[What you will do]: Take the lines below between the one holding "Sr3WO6 & #12" and the one holding "MnCoO4 & #4", inclusive, and copy them exactly. Add nothing.

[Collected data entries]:
First-principles data

Crystal & Symmetry & Case & Functional & Remark & Result & experiment \\
\hline
VNb3C2N2 & #156 & - & PBEsol & - & formation energy from the elements -0.75 eV/atom & - \\
hcp Ti & - & - & LDA & - & cell volume per atom 16.1 Å3/atom & volume 17.64 Å³/atom (diffraction) \\
Ca2NbO4 & #139 & - & BEEF-vdW & - & density of states N(E) averaged over approximately EF ± 0.2 eV 0.427 states/eV per atom & - \\
Zr5RuFe4 & #123 & at the lattice parameters of Ti5RuFe4 & PBEsol & - & ⟨dNN⟩ 2.541 Å; Zr-site bond distance averaged over the first neighbor shell 2.646 Å & - \\
Na2YLaO4 & #10 & - & OFR2 & - & electron effective mass m* 0.51 m_e & - \\
HfZr2C2 & #71 & - & GAM & - & formation energy from the elements -0.25 eV/atom & - \\
Fe2Pt7 & #162 & - & BEEF-vdW & - & magnetic moment 0.96 μ_B/atom & - \\
BaSr2Ti3O9 & P-3m1 & +2.4% uniaxial strain along [11-20], other dimensions held & PBEsol & - & strain energy per atom 6.643 meV atom⁻¹; σ (uniaxial, tension positive) 7.585 GPa & - \\
MnRhCoGe & F-43m & -1% uniaxial strain along [111] & v2-sregTM & - & density of states N(E) averaged over approximately EF ± 0.2 eV 0.254 states/eV per atom; ⟨vF⟩ 6.412 10⁵ m/s; spin polarisation of the electronic states near the Fermi level 95.52 %; maximum local spin moment 3.346 μB & - \\
C7H9NO2Se & #1 & uniaxial [001] strain of +2.4% & HSE06+D3 & - & longest N–neighbour distance in the first coordination sphere 1.025 Å; average strain perpendicular to the loading direction -0.536 % & - \\
Sr3WO6 & #12 & under biaxial strain of +2% in the (010) plane & HSE06+BSE & - & Eb (lowest direct exciton) 1.165 eV; lowest bright exciton energy 3.966 eV; real part of the complex refractive index at 589 nm with excitonic effects 2.141 & - \\
Co2AgCu & R-3m & spins up-up-down-down & MS-B86bl & - & theoretical bandgap energy 0.00 eV & - \\
Ag2CdGeTe4 & #121 & uniaxial [100] strain of -4.5% & PET-OMAD-S (machine-learned potential) & - & cell volume per atom 31.1 Å3/atom & - \\
Sr3TiGeO7 & I4mm & on the lattice of Sr3TiSnO7 & PBEsol & doubtful & directionally averaged hole effective mass (harmonic mean) 1.570 m_e & - \\
VW3S4Te4 & P3m1 & - & PBEsol+DMFT & - & largest persistent d-electron local moment in the paramagnet 0.873 μB; maximum instantaneous local moment of a d shell 2.108 μB; m*/m_band 1.502 & - \\
BiSeBr & #156 & - & HSEsol & - & theoretical direct gap Eg,dir 1.809 eV; median energy of optical excitations 4.429 eV & BiSeBr (Pnma): smallest direct gap 1.54 eV (film, room-temperature photoluminescence peak) \\
baddeleyite-type TiO2 & P21/c & +3% uniaxial strain along [010] & LDA & - & theoretical bandgap energy 2.15 eV & unstrained TiO2 (anatase, I41/amd): band gap 3.2 eV (bulk) \\
CuInSn & #99 & under 4 GPa pressure & r2SCAN & - & cell volume per atom 19.7 Å3/atom & - \\
MnCoO4 & #4 & - & rVV10 & doubtful & magnetic moment 0.33 μ_B/atom & - \\
Ni8Al2P & #71 & +2.4% uniaxial deformation along [100], cell otherwise fixed & r2SCAN & - & ⟨dNN⟩ 2.304 Å; shortest P nearest-neighbour distance 2.126 Å; longest P–neighbour distance in the first coordination sphere 2.409 Å & - \\
BaZnPb2 & #139 & +1.5% uniaxial deformation along [110], cell otherwise fixed & SOGGA11 & - & density of states N(E) averaged over approximately EF ± 0.2 eV 0.497 states/eV per atom; strain energy per atom 0.237 meV atom⁻¹; σ (uniaxial, tension positive) 0.714 GPa & - \\
Mg3Pt4Al & I4/mmm & - & HSE06 & - & density of states N(E) averaged over approximately EF ± 0.2 eV 0.182 states/eV per atom & - \\
RbCl2 & I4/mmm & -1.5% biaxial strain in the (110) plane & HSE06 & - & cell volume per atom 37.6 Å3/atom & - \\
NbS2 & - & ultrathin sheet, +2% in-plane uniaxial strain perpendicular to the shortest lattice vector & MS2 & - & electron work function 5.42 eV & - \\
Nb2C & #164 & under biaxial strain of +0.75% in the (10-10) plane & PBEsol & - & cell volume per atom 13.9 Å3/atom & - \\
Co3BSn & #221 & +2.25% shear, axes [001] and [110] & MACE-MPA-0 (machine-learned potential) & - & strain energy per atom 1.099 meV atom⁻¹; shear stress 1.348 GPa & - \\
alpha-NiMoO4 & C2/m & +1.6% biaxial strain in the (100) plane & SevenNet-l3i5 (machine-learned potential) & - & strain energy per atom 3.194 meV atom⁻¹; mean in-plane stress (negative in compression) 2.489 GPa & - \\
Ba3CoC4 & C2/m & - & LDA & - & formation energy from the elements 0.01 eV/atom & - \\
Ag3CuF8 & R-3m & - & PET-MAD-S 1.6 (machine-learned potential) & - & modulus of rigidity (Hill average) 29.60 GPa; isotropic Young's modulus in the Voigt–Reuss–Hill (VRH) scheme 80.74 GPa; elastic stiffness constant C11 126.4 GPa; elastic stiffness constant C12 78.59 GPa; elastic stiffness constant C13 70.71 GPa; elastic stiffness constant C33 215.8 GPa & - \\
In3GaAs3P & #123 & under biaxial strain of -1.2% in the (001) plane & SCAN & - & density of states N(E) averaged over approximately EF ± 0.2 eV 0.507 states/eV per atom & - \\
Mg4S2SeTe & #156 & - & LDA & - & formation energy from the elements -1.25 eV/atom & - \\
MgCdRh8Zn4Sn2 & #139 & - & HSE06 & - & formation energy from the elements -0.65 eV/atom & - \\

[Written reply]:
Sr3WO6 & #12 & under biaxial strain of +2% in the (010) plane & HSE06+BSE & - & Eb (lowest direct exciton) 1.165 eV; lowest bright exciton energy 3.966 eV; real part of the complex refractive index at 589 nm with excitonic effects 2.141 & - \\
Co2AgCu & R-3m & spins up-up-down-down & MS-B86bl & - & theoretical bandgap energy 0.00 eV & - \\
Ag2CdGeTe4 & #121 & uniaxial [100] strain of -4.5% & PET-OMAD-S (machine-learned potential) & - & cell volume per atom 31.1 Å3/atom & - \\
Sr3TiGeO7 & I4mm & on the lattice of Sr3TiSnO7 & PBEsol & doubtful & directionally averaged hole effective mass (harmonic mean) 1.570 m_e & - \\
VW3S4Te4 & P3m1 & - & PBEsol+DMFT & - & largest persistent d-electron local moment in the paramagnet 0.873 μB; maximum instantaneous local moment of a d shell 2.108 μB; m*/m_band 1.502 & - \\
BiSeBr & #156 & - & HSEsol & - & theoretical direct gap Eg,dir 1.809 eV; median energy of optical excitations 4.429 eV & BiSeBr (Pnma): smallest direct gap 1.54 eV (film, room-temperature photoluminescence peak) \\
baddeleyite-type TiO2 & P21/c & +3% uniaxial strain along [010] & LDA & - & theoretical bandgap energy 2.15 eV & unstrained TiO2 (anatase, I41/amd): band gap 3.2 eV (bulk) \\
CuInSn & #99 & under 4 GPa pressure & r2SCAN & - & cell volume per atom 19.7 Å3/atom & - \\
MnCoO4 & #4 & - & rVV10 & doubtful & magnetic moment 0.33 μ_B/atom & - \\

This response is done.